Research Data Management

Resource for best practices in managing, storing, and sharing your research data

Data Versioning

It can be both useful and necessary to retain different versions of datasets as they are transformed.  For example, data may need re-processing to include new calculations; errors may need to be corrected; or new data might need to be generated and added to the dataset.


Instead of editing the original file, which may risk irreversible loss of the raw data if an error is made during the overwriting process, researchers can create versions of datasets as changes are made.

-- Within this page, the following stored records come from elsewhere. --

{"compound": "GaIn3P2Sb2", "space_group": "Fmm2, no. 42", "method": "PBEsol", "highest phonon frequency at q = 0 for the cell used in the calculation [cm^-1]": 302.1, "enthalpy of mixing ΔH_mix from the P-4m2 end members In2PSb and Ga2PSb [meV atom⁻¹]": 5.81}
{"compound": "Ga2InScO6", "space_group": "R3, no. 146", "method": "PBEsol", "polycrystalline transverse sound velocity [km/s]": 3.532, "Debye temperature derived from elastic moduli [K]": 532.4}
{"compound": "Ca2SnGe2", "space_group": "P4/mbm", "system": "Sb substituting for Ge, 12.5% Sb", "method": "r2SCAN", "near-Fermi-level density of states (DOS, window half-width ≈ 0.4 eV) [states/eV per atom]": 0.325}
{"compound": "2H-silver cobalt oxide", "space_group": "P63/mmc, no. 194", "system": "(11-20) facet, 7.2 Å film", "method": "r2SCAN", "calculated direct band gap [eV]": 0.169}
{"compound": "MoNb", "space_group": "Cmmm, no. 65", "system": "neutral Va_Nb defect, 32-atom cell, Mo-rich", "method": "MACE-MPA-0 (machine-learned potential)", "formation enthalpy [eV]": 3.1}
{"compound": "ScYCl2", "space_group": "P2/m, no. 10", "system": "sheet, 2 layers", "method": "LDA", "workfunction [eV]": 4.8}
{"compound": "HfB2 (hafnium diboride)", "space_group": "P-3m1, no. 164", "system": "La_Hf defect, 1 in 18", "method": "PBE", "substitution energy E_sub [eV]": 4.3}
{"compound": "MoWS3Te", "space_group": "P3m1, no. 156", "system": "I_Te defect, 1 in 4", "method": "PBE+D3(BJ)", "substitution energy E_sub [eV]": 0.8}
{"compound": "Nb2TaC3", "space_group": "Immm, no. 71", "system": "(010) facet, 8.9 Å film", "method": "PBEsol", "average distance from each atom to its closest neighbor [Å]": 2.125, "film thickness measured between the outermost atomic centers [Å]": 6.750, "separation of the closest pair of atoms [Å]": 2.039}
{"compound": "Ni2Fe", "space_group": "P2/m, no. 10", "method": "PET-OMat-S (machine-learned potential)", "remark": "without LO-TO splitting", "highest optical phonon frequency at Γ [cm^-1]": 283}
{"compound": "InCuGeSe4", "space_group": "I-4, no. 82", "system": "neutral Va_In defect, 35-atom cell", "method": "PBE", "remark": "doubtful: the moment doesn't fit the electron count, so bands are partly filled on this k-mesh", "total magnetic moment per cell [Bohr magnetons]": 2.446, "largest on-site spin moment [Bohr magnetons]": 0.187}
{"compound": "NbReS4", "system": "sheet", "method": "PBE", "ionisation energy [eV]": 5.8}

To manage and keep track of older data versions, it’s recommended to add a number to the file name for each version.

For example, V2, V3, etc:

  • 20240325_MultiAnalysis_Submission_v2.csv
  • HarrisStudy_Survey002_20220603_v3.1.csv

Data Versioning Control Tables

Creating a control table can keep track of different versions of your files and help you and your team document changes.  A control table describes which versions of the document were created, what the change was, who made it, and when.  Consider creating a README file or spreadsheet listing the data versions to include with your dataset prior to storage. See below for an example:

Version Author Change or Purpose Date
1.1 TCN Corrected formula in column 7 20240427
1.2 RD Amended references 3 and 4  20240430
1.3 JRW Formatted results table 20240515
2.0 MJM Added statistical analysis section 20240529

Tips

  • Always record every change to a file no matter how small.

  • Discard obsolete versions after backups have been made.

  • Always keep a "read-only" version of your raw, unprocessed dataset to protect against unintentional changes.